Action item: Word for word, repeat each of the records below.

Information:
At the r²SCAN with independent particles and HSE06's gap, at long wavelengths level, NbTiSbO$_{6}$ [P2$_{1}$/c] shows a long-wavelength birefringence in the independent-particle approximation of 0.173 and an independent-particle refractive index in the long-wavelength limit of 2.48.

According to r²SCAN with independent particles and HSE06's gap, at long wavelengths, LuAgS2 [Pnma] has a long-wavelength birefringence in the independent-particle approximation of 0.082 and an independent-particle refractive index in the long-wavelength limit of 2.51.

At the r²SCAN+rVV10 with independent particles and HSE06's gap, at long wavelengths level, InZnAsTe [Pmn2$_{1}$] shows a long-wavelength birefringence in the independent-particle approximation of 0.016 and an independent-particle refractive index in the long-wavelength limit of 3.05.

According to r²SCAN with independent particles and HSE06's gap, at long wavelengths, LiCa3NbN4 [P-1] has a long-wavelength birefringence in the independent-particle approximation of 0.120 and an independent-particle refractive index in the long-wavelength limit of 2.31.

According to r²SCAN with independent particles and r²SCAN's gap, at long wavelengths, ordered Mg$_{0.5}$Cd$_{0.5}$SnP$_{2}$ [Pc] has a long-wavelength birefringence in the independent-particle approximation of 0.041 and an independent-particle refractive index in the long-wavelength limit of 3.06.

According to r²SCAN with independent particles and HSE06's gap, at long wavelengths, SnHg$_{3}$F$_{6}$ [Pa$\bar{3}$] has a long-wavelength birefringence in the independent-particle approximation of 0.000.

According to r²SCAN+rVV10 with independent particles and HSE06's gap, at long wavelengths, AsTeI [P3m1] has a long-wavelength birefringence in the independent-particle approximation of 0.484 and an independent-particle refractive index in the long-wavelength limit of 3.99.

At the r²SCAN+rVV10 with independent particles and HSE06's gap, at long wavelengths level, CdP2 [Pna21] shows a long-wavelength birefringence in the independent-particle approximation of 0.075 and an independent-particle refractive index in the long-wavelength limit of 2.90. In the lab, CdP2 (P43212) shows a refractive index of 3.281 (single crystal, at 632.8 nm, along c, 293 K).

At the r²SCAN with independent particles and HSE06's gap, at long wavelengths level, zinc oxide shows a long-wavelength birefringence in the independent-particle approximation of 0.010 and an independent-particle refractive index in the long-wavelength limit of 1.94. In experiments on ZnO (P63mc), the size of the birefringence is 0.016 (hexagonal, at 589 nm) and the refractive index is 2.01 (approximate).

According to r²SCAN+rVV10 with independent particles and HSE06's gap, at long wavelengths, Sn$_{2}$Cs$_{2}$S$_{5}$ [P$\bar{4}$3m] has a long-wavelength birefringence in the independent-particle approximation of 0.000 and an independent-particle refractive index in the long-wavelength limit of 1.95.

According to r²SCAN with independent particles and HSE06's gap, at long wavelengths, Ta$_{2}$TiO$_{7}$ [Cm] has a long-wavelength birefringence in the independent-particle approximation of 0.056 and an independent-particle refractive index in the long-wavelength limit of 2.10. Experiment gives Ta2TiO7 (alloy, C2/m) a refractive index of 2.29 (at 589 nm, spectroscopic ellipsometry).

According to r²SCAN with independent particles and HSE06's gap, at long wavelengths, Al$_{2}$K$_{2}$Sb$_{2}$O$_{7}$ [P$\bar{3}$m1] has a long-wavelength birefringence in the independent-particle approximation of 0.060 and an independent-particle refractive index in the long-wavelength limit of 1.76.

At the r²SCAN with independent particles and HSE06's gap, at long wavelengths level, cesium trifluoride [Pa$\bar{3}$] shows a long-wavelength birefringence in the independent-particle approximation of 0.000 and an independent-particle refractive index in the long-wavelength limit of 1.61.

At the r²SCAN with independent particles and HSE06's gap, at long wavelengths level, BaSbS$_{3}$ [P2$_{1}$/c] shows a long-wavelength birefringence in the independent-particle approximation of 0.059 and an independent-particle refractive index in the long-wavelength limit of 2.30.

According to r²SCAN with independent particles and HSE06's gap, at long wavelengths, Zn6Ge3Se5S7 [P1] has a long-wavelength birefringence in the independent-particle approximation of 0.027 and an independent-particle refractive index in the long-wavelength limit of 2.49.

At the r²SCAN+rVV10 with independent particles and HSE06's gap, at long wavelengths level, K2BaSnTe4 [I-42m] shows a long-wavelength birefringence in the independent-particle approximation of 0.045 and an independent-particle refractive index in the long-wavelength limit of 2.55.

Written reply:
At the r²SCAN with independent particles and HSE06's gap, at long wavelengths level, NbTiSbO$_{6}$ [P2$_{1}$/c] shows a long-wavelength birefringence in the independent-particle approximation of 0.173 and an independent-particle refractive index in the long-wavelength limit of 2.48.

According to r²SCAN with independent particles and HSE06's gap, at long wavelengths, LuAgS2 [Pnma] has a long-wavelength birefringence in the independent-particle approximation of 0.082 and an independent-particle refractive index in the long-wavelength limit of 2.51.

At the r²SCAN+rVV10 with independent particles and HSE06's gap, at long wavelengths level, InZnAsTe [Pmn2$_{1}$] shows a long-wavelength birefringence in the independent-particle approximation of 0.016 and an independent-particle refractive index in the long-wavelength limit of 3.05.

According to r²SCAN with independent particles and HSE06's gap, at long wavelengths, LiCa3NbN4 [P-1] has a long-wavelength birefringence in the independent-particle approximation of 0.120 and an independent-particle refractive index in the long-wavelength limit of 2.31.

According to r²SCAN with independent particles and r²SCAN's gap, at long wavelengths, ordered Mg$_{0.5}$Cd$_{0.5}$SnP$_{2}$ [Pc] has a long-wavelength birefringence in the independent-particle approximation of 0.041 and an independent-particle refractive index in the long-wavelength limit of 3.06.

According to r²SCAN with independent particles and HSE06's gap, at long wavelengths, SnHg$_{3}$F$_{6}$ [Pa$\bar{3}$] has a long-wavelength birefringence in the independent-particle approximation of 0.000.

According to r²SCAN+rVV10 with independent particles and HSE06's gap, at long wavelengths, AsTeI [P3m1] has a long-wavelength birefringence in the independent-particle approximation of 0.484 and an independent-particle refractive index in the long-wavelength limit of 3.99.

At the r²SCAN+rVV10 with independent particles and HSE06's gap, at long wavelengths level, CdP2 [Pna21] shows a long-wavelength birefringence in the independent-particle approximation of 0.075 and an independent-particle refractive index in the long-wavelength limit of 2.90. In the lab, CdP2 (P43212) shows a refractive index of 3.281 (single crystal, at 632.8 nm, along c, 293 K).

At the r²SCAN with independent particles and HSE06's gap, at long wavelengths level, zinc oxide shows a long-wavelength birefringence in the independent-particle approximation of 0.010 and an independent-particle refractive index in the long-wavelength limit of 1.94. In experiments on ZnO (P63mc), the size of the birefringence is 0.016 (hexagonal, at 589 nm) and the refractive index is 2.01 (approximate).

According to r²SCAN+rVV10 with independent particles and HSE06's gap, at long wavelengths, Sn$_{2}$Cs$_{2}$S$_{5}$ [P$\bar{4}$3m] has a long-wavelength birefringence in the independent-particle approximation of 0.000 and an independent-particle refractive index in the long-wavelength limit of 1.95.

According to r²SCAN with independent particles and HSE06's gap, at long wavelengths, Ta$_{2}$TiO$_{7}$ [Cm] has a long-wavelength birefringence in the independent-particle approximation of 0.056 and an independent-particle refractive index in the long-wavelength limit of 2.10. Experiment gives Ta2TiO7 (alloy, C2/m) a refractive index of 2.29 (at 589 nm, spectroscopic ellipsometry).

According to r²SCAN with independent particles and HSE06's gap, at long wavelengths, Al$_{2}$K$_{2}$Sb$_{2}$O$_{7}$ [P$\bar{3}$m1] has a long-wavelength birefringence in the independent-particle approximation of 0.060 and an independent-particle refractive index in the long-wavelength limit of 1.76.

At the r²SCAN with independent particles and HSE06's gap, at long wavelengths level, cesium trifluoride [Pa$\bar{3}$] shows a long-wavelength birefringence in the independent-particle approximation of 0.000 and an independent-particle refractive index in the long-wavelength limit of 1.61.

At the r²SCAN with independent particles and HSE06's gap, at long wavelengths level, BaSbS$_{3}$ [P2$_{1}$/c] shows a long-wavelength birefringence in the independent-particle approximation of 0.059 and an independent-particle refractive index in the long-wavelength limit of 2.30.

According to r²SCAN with independent particles and HSE06's gap, at long wavelengths, Zn6Ge3Se5S7 [P1] has a long-wavelength birefringence in the independent-particle approximation of 0.027 and an independent-particle refractive index in the long-wavelength limit of 2.49.

At the r²SCAN+rVV10 with independent particles and HSE06's gap, at long wavelengths level, K2BaSnTe4 [I-42m] shows a long-wavelength birefringence in the independent-particle approximation of 0.045 and an independent-particle refractive index in the long-wavelength limit of 2.55.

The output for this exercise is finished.